The Belvidere native is currently pursuing a degree in public relations with a minor in political science at Ball State University in Muncie, Indiana. She serves as a Peer Mentor at the school, is an accomplished public speaker and manages to occasionally find time for travel, flying and hiking. She plans to pursue a law degree “out West,” but feels her journey of learning really began the first time she entered a Montessori Private Academy classroom.
“My older sister Hannah and I were enrolled in public schools and it wasn't quite the right fit,” she says. At the time, Haley was a first grader. During a tour of MPA, she and her family entered the classroom for her age group—Elementary I—and saw advanced multiplication problems written on the board. These problems were well beyond her ability at the time and, she says, “I immediately began freaking out.” Her mother explained that she wouldn't have to do that work at first, and would work at her own level and pace.
Haley was soon sold. “It didn't take me long to recognize that the individual focus and the ability to work at one's own pace was the true beauty of the Montessori method. I spent my public school's spring break at Montessori to try it out and see if it was the right fit. I loved my time at MPA so much that I ended up completing the rest of that academic year at MPA and never returned to my public elementary school.” She attended from then until she completed the 8th grade in 2010.
Haley credits MPA with giving her the “time management skills, organization skills and ability to be self motivated and independent” that have helped her succeed in later studies and daily life. But the most significant skill she gained was public speaking, which forms the core of her current and future plans.
“Public speaking is the number one fear of Americans, with death being the second. That means people would rather be the person in the casket than the person standing giving the eulogy,” Haley jokes. She believes this fear results because most students don't practice public speaking regularly until high school, while Montessori schools begin teaching public communication at an early age. “I remember giving presentations in Elementary I and II on a consistent basis,” she says. “It is built into the Middle School curriculum to give a presentation almost every week. I think it was because of Montessori's emphasis on learning to speak publicly at a young age and continuing to practice this discipline consistently that has made me love public speaking so much. I have had the opportunity to speak in front of state governors, city halls, high school gymnasiums with thousands of students and packed convention centers. I cannot emphasize enough how beneficial MPA has been on my ability and confidence in public speaking. It has really driven me to find my passion in communication, advocacy and representing a person or organization.”

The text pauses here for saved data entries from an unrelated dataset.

| compound | system | theory | remark | bulk-normalized out-of-plane polarization at the film's midplane [%] |
|---|---|---|---|---|
| short-circuited TiN(110)/wurtzite AlN(0001)/TiN(110) capacitor | single-domain film of 8 cation layers, sharp interfaces, rocksalt TiN electrodes strained to the film lattice | r2SCAN+rVV10 | not checked against measurements; the electrode is strained by up to 6.0% | 97 |
| short-circuited capacitor of tetragonal P4mm BaTiO3(001) with VN(001) electrodes | 17 cation planes thick, ending in BaO, rock-salt VN strained to fit the film, abrupt single-domain model | r2SCAN+rVV10 | not checked against measurements; carriers spilled into the film in r2SCAN+rVV10, so barriers and fields reflect a pinned band edge, not the interface | 112 |
| ferroelectric Pca2_1 ZrO2(001) film sandwiched between Ti-terminated TiN(111) electrodes under short-circuit conditions | tFE = 8 cation layers, B1-TiN strained to the FE lattice, abrupt monodomain model, P vs. cubic fluorite | r2SCAN+rVV10 | not checked against measurements; a band edge is near the Fermi level in r2SCAN+rVV10, so carriers may spill into the film | 85 |
| capacitor at V = 0 (film: wurtzite Al0.75Sc0.25N (0001), both electrodes: TaC (111) with Ta termination) | 8 cation layers, ordered alloy whose minority cations form zigzag chains, rocksalt TaC pseudomorphic to the film, single ferroelectric domain, abrupt junctions | r2SCAN+rVV10 | not checked against measurements | 96 |
| short-circuited Al(111)/wurtzite Al0.67Sc0.33N(0001)/Al(111) capacitor | 8 cation planes thick, ordered alloy with zigzag chains of the rarer cation, fcc Al strained to fit the film, abrupt single-domain model, with 1/3 O added for each outermost cation at its top interface, polarized toward the top interface | r2SCAN+rVV10 | not checked against measurements; an electrode reconstructed | 100 |
| a shorted capacitor of wurtzite GaN (0001) between Au(111) electrodes | 8 cation planes thick, fcc Au strained to fit the film, abrupt single-domain model | r2SCAN+rVV10 | not checked against measurements | 98 |
| W/o-Hf0.5Zr0.5O2/W stack in short circuit ((001)-oriented Pca2_1 film, (110)-oriented metal) | 8 cation planes thick, ordered alloy, bcc W strained to fit the film, abrupt single-domain model, polarization counted from cubic fluorite, with 1 O added for each outermost cation at its top interface, polarized away from the top interface | r2SCAN+rVV10 | not checked against measurements | 99 |
| MFM capacitor at 0 V (ferroelectric: Pca21 Hf0.5Zr0.5O2 (111), both electrodes: Ir (111)) | 8-cation-layer film, cation-ordered, fcc Ir electrodes strained to the film's lattice, monodomain, sharp interfaces, polarization referenced to the cubic fluorite phase | r2SCAN+rVV10 | not checked against measurements | 104 |
| Ir/o-HfO2/Ir stack in short circuit ((001)-oriented Pca2_1 film, (111)-oriented metal) | thickness 8 cation planes, fcc-Ir strained in plane to the ferroelectric, atomically sharp interfaces, monodomain, polarization with respect to the cubic fluorite phase | r2SCAN+rVV10 | not checked against measurements; the electrode is strained by up to 6.4% | 104 |
| a shorted capacitor of wurtzite Al0.67Sc0.33N (0001) between W(110) electrodes | 6 cation planes thick, ordered alloy with zigzag chains of the rarer cation, bcc W strained to fit the film, abrupt single-domain model | r2SCAN+rVV10 | not checked against measurements; the film is so thin that its interfaces distort its middle | 104 |
| capacitor at V = 0 (film: wurtzite Al0.67Sc0.33N (0001), both electrodes: TiN (111) with Ti termination) | 8 cation layers, ordered alloy whose minority cations form zigzag chains, rocksalt TiN pseudomorphic to the film, single ferroelectric domain, abrupt junctions | r2SCAN+rVV10 | not checked against measurements; the electrode is strained by up to 5.6% | 106 |
| short-circuited SrIrO3/BaTiO3/SrIrO3 (001) capacitor with a tetragonal P4mm film and SrO-terminated electrodes | tFE = 17 cation layers, TiO2-terminated, cubic perovskite SrIrO3 strained to the FE lattice, sharp interfaces, single domain | r2SCAN+rVV10 | not checked against measurements | 75 |
| slab of hexagonal wurtzite Ga0.67Sc0.33N(0001) in contact on both sides with the N-terminated surface of short-circuited WN(0001) electrodes | monodomain layer 8 cation planes thick, lower-fraction cation ordered into zigzag chains, abrupt junctions, WN (NiAs prototype) strained to be commensurate with the layer | r2SCAN+rVV10 | not checked against measurements; an electrode reconstructed | 98 |
| Mo/o-Hf0.5Zr0.5O2/Mo stack in short circuit ((001)-oriented Pca2_1 film, (110)-oriented metal) | thickness: 8 cation planes, alloy: ordered, electrodes: bcc Mo strained to the film, model: abrupt, single-domain, P reference: cubic fluorite, top interface: 100% Y on the outermost cation sites and 1/2 O removed per site, P direction: bottom to top | r2SCAN+rVV10 | not checked against measurements | 89 |
| (0001)-oriented WZ AlN between two shorted SrIrO3(001) electrodes terminated by SrO planes | t = 8 cation planes, SrIrO3 (Pm-3m perovskite) strained to film, abrupt, single-domain | r2SCAN+rVV10 | not checked against measurements; an electrode reconstructed; carriers spilled into the film in r2SCAN+rVV10, so barriers and fields reflect a pinned band edge, not the interface | 93 |
| short-circuited Pt(001)/PbTiO3(001)/Pt(001) capacitor with a tetragonal P4mm film | 17 cation planes thick, ending in TiO2, fcc Pt strained to fit the film, abrupt single-domain model, with Nb in place of all the outermost cations at its top interface, polarized away from the top interface | r2SCAN+rVV10 | not checked against measurements | 103 |
| Au/o-Hf0.5Zr0.5O2/Au stack in short circuit ((001)-oriented Pca2_1 film, (111)-oriented metal) | 8-cation-layer film, cation-ordered, fcc Au electrodes strained to the film's lattice, monodomain, sharp interfaces, polarization referenced to the cubic fluorite phase | r2SCAN+rVV10 | not checked against measurements; an electrode reconstructed | 102 |
| short-circuited SrRuO3/BaTiO3/SrRuO3 (001) capacitor with a tetragonal P4mm film and SrO-terminated electrodes | tFE = 25 cation layers, TiO2-terminated, cubic perovskite SrRuO3 strained to the FE lattice, sharp interfaces, single domain | r2SCAN+rVV10 | not checked against measurements; a band edge is near the Fermi level in r2SCAN+rVV10, so carriers may spill into the film | 78 |
| short-circuited SrRuO3/PbTiO3/SrRuO3 (001) capacitor with a tetragonal P4mm film and SrO-terminated electrodes | 17 cation planes thick, ending in TiO2, cubic perovskite SrRuO3 strained to fit the film, abrupt single-domain model, with Zr in place of all the outermost cations at its top interface, polarized toward the top interface | r2SCAN+rVV10 | not checked against measurements; a band edge is near the Fermi level in r2SCAN+rVV10, so carriers may spill into the film | 69 |
| a shorted capacitor of wurtzite AlN (0001) between Mo-ended MoN(0001) electrodes | 8 cation planes thick, NiAs-type MoN strained to fit the film, abrupt single-domain model | r2SCAN+rVV10 | not checked against measurements | 101 |
| short-circuited Pd(111)/wurtzite AlN(0001)/Pd(111) capacitor | monodomain ferroelectric 8 cation layers thick, fcc Pd constrained to its in-plane lattice, abrupt interfaces | r2SCAN+rVV10 | not checked against measurements | 99 |
| Ru/o-Hf0.5Zr0.5O2/Ru stack in short circuit ((111)-oriented Pca2_1 film, (0001)-oriented metal) | 6 cation monolayers, chemically ordered, hcp Ru epitaxially strained to the film, sharp interfaces, monodomain, P referenced to Fm-3m fluorite, 1/2 ML H added at the top interface (1 ML = one per outermost cation), P pointing up | r2SCAN+rVV10 | not checked against measurements | 107 |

Her passion is so strong, in fact, that she is already holding an executive position at a strategic communications agency, despite still being an undergraduate. She also credits the Montessori method's approach to reading and writing with allowing her to excel in a “reading and writing-intensive field.”
“In Elementary I, I struggled greatly with reading,” Haley says. “Because I was at Montessori I was able to have one on one assistance from my teacher at the time, Linda Kiefer. Not only were Linda's one on one tutoring sessions instrumental in improving my reading ability, but the entire Montessori curriculum really places an emphasis on reading and writing.” She also points out that employers are constantly searching for employees who have excellent written communication skills.
Haley hopes to work for herself or be a partner in a law firm within the next ten years, and plans “to start a family while living in the Western United States.” If she were wealthy, she says, she would “travel the world to broaden my horizons and understanding of different cultures and have the ability to donate to others to provide some of the opportunities I have been fortunate to have.”
Montessori schooling is something of a family affair for Haley, as her sister, Hannah (who also attended MPA) has worked at the school during college summer breaks, and her father, Dave (a retired air traffic controller), currently teaches math part-time to MPA Upper Elementary and Middle School students. Haley expects Montessori to continue to be part of her life in the future.
“I definitely foresee myself sending my children to Montessori,” she says. “After personally experiencing various types of educational institutions and teaching styles, I truly recognize how effective the Montessori method is. I have also seen what an impact it has had on me in both my personal life and education...We are so thankful for everything that Montessori has provided us as I truly believe it has made me the person I am today.”